• [TASK PROMPT]: Your answer is the lines below, exactly, from the one that contains "In W3MoS5Se3, one" through the one that contains "W3MoS5Se3 (P3m1), relaxed", both included.

• [DATA FOR REVIEW]:

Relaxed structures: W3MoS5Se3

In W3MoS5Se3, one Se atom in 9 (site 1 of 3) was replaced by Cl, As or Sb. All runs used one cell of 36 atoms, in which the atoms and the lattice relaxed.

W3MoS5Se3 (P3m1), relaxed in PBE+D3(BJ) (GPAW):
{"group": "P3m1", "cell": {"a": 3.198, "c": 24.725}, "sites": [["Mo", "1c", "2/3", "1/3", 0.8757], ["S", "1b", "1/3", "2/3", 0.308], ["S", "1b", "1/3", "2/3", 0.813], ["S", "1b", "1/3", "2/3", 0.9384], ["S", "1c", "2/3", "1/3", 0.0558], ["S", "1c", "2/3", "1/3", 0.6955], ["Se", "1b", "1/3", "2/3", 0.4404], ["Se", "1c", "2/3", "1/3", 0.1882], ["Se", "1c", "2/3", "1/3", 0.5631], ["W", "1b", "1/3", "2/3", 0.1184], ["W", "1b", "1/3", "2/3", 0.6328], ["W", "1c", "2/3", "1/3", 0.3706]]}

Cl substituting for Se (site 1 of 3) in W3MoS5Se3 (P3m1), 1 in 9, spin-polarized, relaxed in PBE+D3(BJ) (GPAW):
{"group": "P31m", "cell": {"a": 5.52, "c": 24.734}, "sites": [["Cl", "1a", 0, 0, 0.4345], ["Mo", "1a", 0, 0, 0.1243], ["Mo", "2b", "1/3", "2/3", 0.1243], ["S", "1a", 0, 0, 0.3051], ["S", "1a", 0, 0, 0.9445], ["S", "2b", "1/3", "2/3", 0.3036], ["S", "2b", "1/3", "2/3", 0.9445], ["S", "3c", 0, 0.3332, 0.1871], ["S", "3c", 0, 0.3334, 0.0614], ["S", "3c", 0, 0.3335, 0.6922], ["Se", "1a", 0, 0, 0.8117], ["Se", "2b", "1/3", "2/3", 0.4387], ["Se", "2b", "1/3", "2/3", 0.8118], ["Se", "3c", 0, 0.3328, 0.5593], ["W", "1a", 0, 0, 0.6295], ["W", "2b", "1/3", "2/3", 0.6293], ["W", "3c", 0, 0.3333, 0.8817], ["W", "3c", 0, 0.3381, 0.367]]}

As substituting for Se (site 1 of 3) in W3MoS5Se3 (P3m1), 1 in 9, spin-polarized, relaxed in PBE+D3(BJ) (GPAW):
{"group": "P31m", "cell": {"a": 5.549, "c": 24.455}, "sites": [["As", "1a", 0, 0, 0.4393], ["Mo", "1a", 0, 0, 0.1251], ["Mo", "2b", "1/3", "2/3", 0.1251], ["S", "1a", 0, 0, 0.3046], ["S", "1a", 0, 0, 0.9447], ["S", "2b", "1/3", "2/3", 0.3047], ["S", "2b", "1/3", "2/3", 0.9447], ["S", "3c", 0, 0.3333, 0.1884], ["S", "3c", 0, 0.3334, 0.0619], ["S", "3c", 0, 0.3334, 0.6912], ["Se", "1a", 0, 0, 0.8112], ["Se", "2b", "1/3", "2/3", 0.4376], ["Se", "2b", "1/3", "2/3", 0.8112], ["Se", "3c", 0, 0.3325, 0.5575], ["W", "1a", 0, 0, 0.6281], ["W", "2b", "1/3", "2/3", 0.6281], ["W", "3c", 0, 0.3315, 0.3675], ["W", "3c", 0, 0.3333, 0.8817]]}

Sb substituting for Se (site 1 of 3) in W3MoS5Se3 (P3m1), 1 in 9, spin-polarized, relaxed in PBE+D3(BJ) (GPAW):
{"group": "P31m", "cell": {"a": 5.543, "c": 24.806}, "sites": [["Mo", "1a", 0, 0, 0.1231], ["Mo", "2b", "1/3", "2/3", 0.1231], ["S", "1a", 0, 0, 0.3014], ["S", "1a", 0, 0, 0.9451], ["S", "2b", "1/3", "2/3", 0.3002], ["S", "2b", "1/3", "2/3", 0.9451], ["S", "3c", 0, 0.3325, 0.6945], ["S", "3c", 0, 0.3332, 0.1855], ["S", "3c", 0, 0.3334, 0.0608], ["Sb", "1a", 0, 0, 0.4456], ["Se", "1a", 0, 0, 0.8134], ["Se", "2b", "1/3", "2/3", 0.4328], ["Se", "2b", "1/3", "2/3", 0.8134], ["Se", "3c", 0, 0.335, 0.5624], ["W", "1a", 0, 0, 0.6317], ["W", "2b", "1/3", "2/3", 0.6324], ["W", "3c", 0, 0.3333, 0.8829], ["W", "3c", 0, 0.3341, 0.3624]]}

• [RESULT OF THE EXERCISE]:
In W3MoS5Se3, one Se atom in 9 (site 1 of 3) was replaced by Cl, As or Sb. All runs used one cell of 36 atoms, in which the atoms and the lattice relaxed.

W3MoS5Se3 (P3m1), relaxed in PBE+D3(BJ) (GPAW):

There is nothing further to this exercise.